- **Problem to work on**: Below are several records. Retype exactly those lines running from the one with "P -4.296 1.975 -6.387" through the one with "P -0.565 5.734 -3.47", end lines included, and no others.

#### Dataset content

Relaxed structures: Ga7AlP8

One point defect at a time was put into Ga7AlP8: P vacancy (site 1 of 8); P vacancy (site 4 of 8); Li interstitial. The perfect cell has 32 atoms. Its lattice was held, and the atoms relaxed.

Ga7AlP8 (Cm), relaxed in r2SCAN:
{"group": "Cm", "cell": {"a": 12.975, "b": 3.845, "c": 13.316, "beta": 99.86}, "sites": [["Al", "2a", 0.1502, 0.5, 0.1085], ["Ga", "2a", 0.154, 0, 0.8579], ["Ga", "2a", 0.1542, 0.5, 0.6089], ["Ga", "2a", 0.1549, 0, 0.3599], ["Ga", "2a", 0.3459, 0.5, 0.1415], ["Ga", "2a", 0.3463, 0, 0.891], ["Ga", "2a", 0.3468, 0.5, 0.641], ["Ga", "2a", 0.3473, 0, 0.3911], ["P", "2a", 0.0855, 0, 0.0129], ["P", "2a", 0.0865, 0.5, 0.764], ["P", "2a", 0.0868, 0.5, 0.2658], ["P", "2a", 0.087, 0, 0.5147], ["P", "2a", 0.4127, 0.5, 0.9856], ["P", "2a", 0.4137, 0, 0.7356], ["P", "2a", 0.4142, 0.5, 0.4858], ["P", "2a", 0.4143, 0, 0.2358]]}

Ga7AlP8 (Cm), relaxed in PBEsol:
{"group": "Cm", "cell": {"a": 12.946, "b": 3.834, "c": 13.274, "beta": 99.85}, "sites": [["Al", "2a", 0.1506, 0.5, 0.1086], ["Ga", "2a", 0.154, 0, 0.8578], ["Ga", "2a", 0.1542, 0.5, 0.6089], ["Ga", "2a", 0.155, 0, 0.36], ["Ga", "2a", 0.3461, 0, 0.891], ["Ga", "2a", 0.3463, 0.5, 0.1416], ["Ga", "2a", 0.3467, 0.5, 0.641], ["Ga", "2a", 0.3473, 0, 0.3911], ["P", "2a", 0.0855, 0, 0.0127], ["P", "2a", 0.0866, 0.5, 0.7639], ["P", "2a", 0.087, 0.5, 0.266], ["P", "2a", 0.0872, 0, 0.5148], ["P", "2a", 0.4124, 0.5, 0.9855], ["P", "2a", 0.4135, 0, 0.7356], ["P", "2a", 0.4141, 0.5, 0.4857], ["P", "2a", 0.4142, 0, 0.2358]]}

Ga7AlP8 (Cm), relaxed in r2SCAN+D3(BJ):
{"group": "Cm", "cell": {"a": 12.918, "b": 3.826, "c": 13.249, "beta": 99.85}, "sites": [["Al", "2a", 0.1504, 0.5, 0.1085], ["Ga", "2a", 0.1541, 0, 0.8579], ["Ga", "2a", 0.1543, 0.5, 0.6089], ["Ga", "2a", 0.155, 0, 0.36], ["Ga", "2a", 0.3458, 0.5, 0.1415], ["Ga", "2a", 0.3461, 0, 0.8909], ["Ga", "2a", 0.3466, 0.5, 0.641], ["Ga", "2a", 0.3472, 0, 0.3911], ["P", "2a", 0.0855, 0, 0.0129], ["P", "2a", 0.0865, 0.5, 0.764], ["P", "2a", 0.0869, 0.5, 0.2659], ["P", "2a", 0.0871, 0, 0.5148], ["P", "2a", 0.4126, 0.5, 0.9856], ["P", "2a", 0.4136, 0, 0.7356], ["P", "2a", 0.4141, 0.5, 0.4857], ["P", "2a", 0.4142, 0, 0.2358]]}

A neutral P vacancy (site 1 of 8) in Ga7AlP8 (Cm), 32-atom cell, relaxed in r2SCAN:
31
Lattice="-6.4873 1.9226 -0.0048 0 7.6904 0 2.2893 -3.8452 -13.1178" pbc="T T T"
P -3.467 -1.776 -13.097
P -3.088 1.97 -12.923
Ga -2.467 -0.035 -11.759
Ga -2.61 4.042 -11.832
Ga -0.096 3.963 -11.49
Ga -0.041 0.021 -11.252
P 0.633 -1.918 -10.052
P 0.587 2.028 -10.134
P -3.681 0.016 -9.688
P -3.725 3.903 -9.714
Ga -3.041 1.962 -8.469
Ga -3.037 5.786 -8.43
Ga -0.608 1.973 -8.03
Ga -0.606 5.749 -7.98
P 0.068 0.023 -6.78
P 0.066 3.836 -6.691
P -4.242 1.936 -6.402
P -4.235 5.766 -6.367
Ga -3.574 0.01 -5.143
Ga -3.58 3.835 -5.121
Ga -1.143 0.008 -4.706
Ga -1.162 3.776 -4.601
P -0.458 5.776 -3.439
P -0.477 1.831 -3.313
P -4.758 3.795 -3.058
P -4.771 7.708 -3.081
Ga -4.183 5.771 -1.857
Ga -4.087 1.887 -1.704
Al -1.724 5.659 -1.431
Al -1.531 1.537 -1.099
P -1.053 3.753 -0.151

A neutral P vacancy (site 1 of 8) in Ga7AlP8 (Cm), 32-atom cell, relaxed in PBEsol:
31
Lattice="-6.4729 1.9168 -0.0056 0 7.667 0 2.2824 -3.8335 -13.0763" pbc="T T T"
P -3.087 1.94 -12.888
Ga -2.6 4.012 -11.808
Ga -2.481 -0.079 -11.745
Ga -0.07 3.922 -11.515
Ga -0.045 -0.008 -11.232
P 0.57 2.006 -10.113
P 0.623 -1.944 -10.038
P -3.679 -0.004 -9.671
P -3.726 3.877 -9.696
Ga -3.034 1.945 -8.458
Ga -3.036 5.754 -8.408
Ga -0.607 1.967 -8.002
Ga -0.607 5.718 -7.961
P 0.068 0.017 -6.766
P 0.062 3.824 -6.655
P -4.228 1.928 -6.391
P -4.222 5.746 -6.343
Ga -3.556 0.014 -5.127
Ga -3.565 3.82 -5.102
Ga -1.127 0.016 -4.686
Ga -1.156 3.786 -4.557
P -0.464 5.782 -3.393
P -0.46 1.841 -3.295
P -4.758 7.692 -3.072
P -4.725 3.791 -3.03
Ga -4.133 5.771 -1.839
Ga -4.096 1.876 -1.681
Al -1.659 5.824 -1.309
Al -1.539 1.55 -1.104
P -1.058 3.773 -0.17
P -5.858 2.015 -0.012

A neutral P vacancy (site 1 of 8) in Ga7AlP8 (Cm), 32-atom cell, relaxed in r2SCAN+D3(BJ):
31
Lattice="-6.4592 1.913 -0.0055 0 7.6519 0 2.2779 -3.8259 -13.0521" pbc="T T T"
P -3.476 -1.777 -13.043
P -3.079 1.955 -12.859
Ga -2.598 4.018 -11.777
Ga -2.463 -0.045 -11.706
Ga -0.09 3.931 -11.462
Ga -0.046 0.01 -11.2
P 0.576 2.014 -10.09
P 0.624 -1.923 -10.011
P -3.713 3.881 -9.67
P -3.668 0.01 -9.643
Ga -3.029 1.951 -8.433
Ga -3.025 5.754 -8.388
Ga -0.609 1.965 -7.992
Ga -0.606 5.713 -7.943
P 0.065 0.022 -6.752
P 0.062 3.816 -6.65
P -4.223 1.927 -6.374
P -4.216 5.737 -6.334
Ga -3.556 0.013 -5.118
Ga -3.56 3.815 -5.095
Ga -1.136 0.01 -4.684
Ga -1.157 3.762 -4.565
P -0.462 5.757 -3.407
P -0.47 1.824 -3.291
P -4.75 7.673 -3.066
P -4.727 3.779 -3.038
Ga -4.153 5.749 -1.842
Ga -4.064 1.876 -1.693
Al -1.703 5.693 -1.38
Al -1.521 1.52 -1.089
P -1.055 3.741 -0.157

A neutral P vacancy (site 4 of 8) in Ga7AlP8 (Cm), 32-atom cell, relaxed in r2SCAN:
31
Lattice="-6.4873 1.9226 -0.0048 0 7.6904 0 2.2893 -3.8452 -13.1178" pbc="T T T"
P -3.12 -1.922 -12.966
P -3.129 1.894 -12.899
Ga -2.472 3.851 -11.689
Ga -2.485 -0.053 -11.636
Ga -0.049 3.831 -11.253
Ga -0.057 -0.031 -11.224
P 0.604 -1.959 -9.984
P 0.592 1.904 -10.013
P -3.714 -0.106 -9.551
P -3.728 3.819 -9.629
Ga -3.04 1.881 -8.427
Ga -3.059 5.641 -8.205
Ga -0.609 1.999 -7.941
Ga -0.545 5.615 -7.873
P 0.014 -0.016 -6.785
P 0.408 3.779 -6.714
P -4.31 1.977 -6.414
Ga -3.602 4.065 -5.367
Ga -3.561 0.217 -5.032
Ga -1.107 3.86 -4.897
Ga -1.134 0.006 -4.727
P -0.528 1.963 -3.526
P -0.564 5.75 -3.509
P -4.822 3.911 -3.227
P -4.89 7.689 -3.099
Ga -4.167 1.979 -1.927
Ga -4.192 5.757 -1.853
Al -1.707 1.932 -1.451
Al -1.726 5.758 -1.423
P -1.107 3.834 -0.156
P -1.104 7.692 -0.188

A neutral P vacancy (site 4 of 8) in Ga7AlP8 (Cm), 32-atom cell, relaxed in PBEsol:
31
Lattice="-6.4729 1.9168 -0.0056 0 7.667 0 2.2824 -3.8335 -13.0763" pbc="T T T"
P -3.11 -1.915 -12.938
P -3.124 1.887 -12.844
Ga -2.484 -0.06 -11.588
Ga -2.465 3.848 -11.649
Ga -0.06 -0.032 -11.179
Ga -0.045 3.824 -11.217
P 0.592 1.903 -9.976
P 0.604 -1.954 -9.941
P -3.715 3.823 -9.588
P -3.699 -0.114 -9.5
Ga -3.032 1.884 -8.398
Ga -3.087 5.623 -8.103
Ga -0.6 2.01 -7.906
Ga -0.548 5.586 -7.836
P 0.016 -0.013 -6.771
P 0.493 3.769 -6.682
P -4.296 1.975 -6.387
Ga -3.608 4.096 -5.386
Ga -3.569 0.152 -5.057
Ga -1.105 3.852 -4.911
Ga -1.137 -0.001 -4.72
P -0.538 1.961 -3.534
P -0.57 5.723 -3.504
P -4.816 3.906 -3.239
P -4.882 7.655 -3.098
Ga -4.164 1.975 -1.947
Ga -4.198 5.735 -1.843
Al -1.709 1.929 -1.455
Al -1.733 5.736 -1.419
P -1.103 7.67 -0.191
P -1.108 3.82 -0.147

A neutral P vacancy (site 4 of 8) in Ga7AlP8 (Cm), 32-atom cell, relaxed in r2SCAN+D3(BJ):
31
Lattice="-6.4592 1.913 -0.0055 0 7.6519 0 2.2779 -3.8259 -13.0521" pbc="T T T"
P -3.103 -1.911 -12.91
P -3.116 1.881 -12.826
Ga -2.475 -0.06 -11.567
Ga -2.459 3.835 -11.63
Ga -0.058 -0.033 -11.163
Ga -0.048 3.813 -11.198
P 0.591 1.896 -9.962
P 0.603 -1.953 -9.929
P -3.708 3.804 -9.576
P -3.694 -0.121 -9.486
Ga -3.025 1.869 -8.387
Ga -3.065 5.599 -8.11
Ga -0.605 1.992 -7.901
Ga -0.549 5.584 -7.833
P 0.014 -0.016 -6.755
P 0.426 3.761 -6.676
P -4.288 1.972 -6.382
Ga -3.592 4.079 -5.375
Ga -3.551 0.204 -5.017
Ga -1.11 3.843 -4.88
Ga -1.134 0.004 -4.708
P -0.53 1.955 -3.516
P -0.566 5.719 -3.492
P -4.799 3.9 -3.231
P -4.871 7.647 -3.087
Ga -4.148 1.975 -1.933
Ga -4.177 5.726 -1.841
Al -1.701 1.924 -1.448
Al -1.723 5.728 -1.415
P -1.103 3.813 -0.152
P -1.099 7.655 -0.19

A neutral Li interstitial in Ga7AlP8 (Cm), 32-atom cell, relaxed in r2SCAN:
33
Lattice="-6.4873 1.9226 -0.0048 0 7.6904 0 2.2893 -3.8452 -13.1178" pbc="T T T"
P -3.138 1.85 -12.914
P -3.164 -2 -12.825
Ga -2.491 -0.047 -11.649
Ga -2.493 3.743 -11.64
Ga -0.086 -0.038 -11.237
Ga -0.093 3.8 -11.228
P 0.563 -1.962 -10.009
P 0.572 1.879 -10
P -3.75 -0.057 -9.634
P -3.741 3.758 -9.62
Ga -3.087 1.844 -8.376
Ga -3.076 5.704 -8.444
Ga -0.677 1.871 -7.983
Ga -0.678 5.745 -7.988
P -0.062 3.809 -6.758
P -0.009 -0.039 -6.736
P -4.364 5.693 -6.437
P -4.314 1.849 -6.329
Ga -3.671 3.878 -5.167
Ga -3.677 7.509 -5.166
Ga -1.238 -0.059 -4.719
Ga -1.247 3.83 -4.708
Li -3.112 1.845 -3.87
P -0.569 1.886 -3.474
P -0.565 5.734 -3.47
P -4.865 7.615 -3.059
P -4.839 3.75 -3.05
Ga -4.175 5.69 -1.821
Ga -4.222 1.825 -1.674
Al -1.732 1.885 -1.376
Al -1.742 5.728 -1.405
P -1.124 3.813 -0.148
P -1.138 7.647 -0.142

A neutral Li interstitial in Ga7AlP8 (Cm), 32-atom cell, relaxed in PBEsol:
33
Lattice="-6.4729 1.9168 -0.0056 0 7.667 0 2.2824 -3.8335 -13.0763" pbc="T T T"
P -3.131 1.84 -12.875
P -3.159 -1.998 -12.771
Ga -2.483 -0.047 -11.611
Ga -2.487 3.723 -11.601
Ga -0.085 -0.034 -11.203
Ga -0.093 3.792 -11.195
P 0.558 -1.953 -9.979
P 0.568 1.877 -9.97
P -3.741 -0.056 -9.603
P -3.732 3.741 -9.588
Ga -3.068 5.684 -8.423
Ga -3.082 1.835 -8.343
Ga -0.678 1.866 -7.961
Ga -0.678 5.734 -7.963
P -0.009 -0.034 -6.715
P -0.071 3.801 -6.74
P -4.359 5.672 -6.428
P -4.301 1.839 -6.302
Ga -3.665 3.868 -5.15
Ga -3.669 7.477 -5.149
Ga -1.238 -0.054 -4.707
Ga -1.246 3.819 -4.692
Li -3.106 1.834 -3.855
P -0.561 1.882 -3.47
P -0.562 5.721 -3.465
P -4.826 3.732 -3.037
P -4.85 7.59 -3.048
Ga -4.17 5.669 -1.818
Ga -4.219 1.811 -1.661
Al -1.73 1.886 -1.379
Al -1.742 5.716 -1.407
P -1.122 3.808 -0.148
P -1.136 7.629 -0.142

A neutral Li interstitial in Ga7AlP8 (Cm), 32-atom cell, relaxed in r2SCAN+D3(BJ):
33
Lattice="-6.4592 1.913 -0.0055 0 7.6519 0 2.2779 -3.8259 -13.0521" pbc="T T T"
P -3.126 1.84 -12.851
P -3.153 -1.991 -12.76
Ga -2.481 -0.047 -11.592
Ga -2.483 3.723 -11.583
Ga -0.089 -0.037 -11.181
Ga -0.096 3.781 -11.172
P 0.558 -1.952 -9.959
P 0.567 1.87 -9.95
P -3.734 -0.056 -9.586
P -3.725 3.738 -9.572
Ga -3.061 5.675 -8.404
Ga -3.073 1.834 -8.333
Ga -0.676 1.861 -7.943
Ga -0.677 5.718 -7.947
P -0.009 -0.038 -6.701
P -0.065 3.791 -6.724
P -4.346 5.663 -6.407
P -4.293 1.838 -6.297
Ga -3.654 3.858 -5.143
Ga -3.659 7.47 -5.141
Ga -1.234 -0.059 -4.696
Ga -1.242 3.811 -4.683
Li -3.093 1.835 -3.852
P -0.563 1.876 -3.456
P -0.563 5.706 -3.452
P -4.817 3.73 -3.036
P -4.843 7.576 -3.046
Ga -4.158 5.66 -1.813
Ga -4.205 1.815 -1.667
Al -1.727 1.877 -1.369
Al -1.738 5.7 -1.399
P -1.121 3.795 -0.147
P -1.136 7.61 -0.141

########

- **Answer space**:
P -4.296 1.975 -6.387
Ga -3.608 4.096 -5.386
Ga -3.569 0.152 -5.057
Ga -1.105 3.852 -4.911
Ga -1.137 -0.001 -4.72
P -0.538 1.961 -3.534
P -0.57 5.723 -3.504
P -4.816 3.906 -3.239
P -4.882 7.655 -3.098
Ga -4.164 1.975 -1.947
Ga -4.198 5.735 -1.843
Al -1.709 1.929 -1.455
Al -1.733 5.736 -1.419
P -1.103 7.67 -0.191
P -1.108 3.82 -0.147

A neutral P vacancy (site 4 of 8) in Ga7AlP8 (Cm), 32-atom cell, relaxed in r2SCAN+D3(BJ):
31
Lattice="-6.4592 1.913 -0.0055 0 7.6519 0 2.2779 -3.8259 -13.0521" pbc="T T T"
P -3.103 -1.911 -12.91
P -3.116 1.881 -12.826
Ga -2.475 -0.06 -11.567
Ga -2.459 3.835 -11.63
Ga -0.058 -0.033 -11.163
Ga -0.048 3.813 -11.198
P 0.591 1.896 -9.962
P 0.603 -1.953 -9.929
P -3.708 3.804 -9.576
P -3.694 -0.121 -9.486
Ga -3.025 1.869 -8.387
Ga -3.065 5.599 -8.11
Ga -0.605 1.992 -7.901
Ga -0.549 5.584 -7.833
P 0.014 -0.016 -6.755
P 0.426 3.761 -6.676
P -4.288 1.972 -6.382
Ga -3.592 4.079 -5.375
Ga -3.551 0.204 -5.017
Ga -1.11 3.843 -4.88
Ga -1.134 0.004 -4.708
P -0.53 1.955 -3.516
P -0.566 5.719 -3.492
P -4.799 3.9 -3.231
P -4.871 7.647 -3.087
Ga -4.148 1.975 -1.933
Ga -4.177 5.726 -1.841
Al -1.701 1.924 -1.448
Al -1.723 5.728 -1.415
P -1.103 3.813 -0.152
P -1.099 7.655 -0.19

A neutral Li interstitial in Ga7AlP8 (Cm), 32-atom cell, relaxed in r2SCAN:
33
Lattice="-6.4873 1.9226 -0.0048 0 7.6904 0 2.2893 -3.8452 -13.1178" pbc="T T T"
P -3.138 1.85 -12.914
P -3.164 -2 -12.825
Ga -2.491 -0.047 -11.649
Ga -2.493 3.743 -11.64
Ga -0.086 -0.038 -11.237
Ga -0.093 3.8 -11.228
P 0.563 -1.962 -10.009
P 0.572 1.879 -10
P -3.75 -0.057 -9.634
P -3.741 3.758 -9.62
Ga -3.087 1.844 -8.376
Ga -3.076 5.704 -8.444
Ga -0.677 1.871 -7.983
Ga -0.678 5.745 -7.988
P -0.062 3.809 -6.758
P -0.009 -0.039 -6.736
P -4.364 5.693 -6.437
P -4.314 1.849 -6.329
Ga -3.671 3.878 -5.167
Ga -3.677 7.509 -5.166
Ga -1.238 -0.059 -4.719
Ga -1.247 3.83 -4.708
Li -3.112 1.845 -3.87
P -0.569 1.886 -3.474
P -0.565 5.734 -3.47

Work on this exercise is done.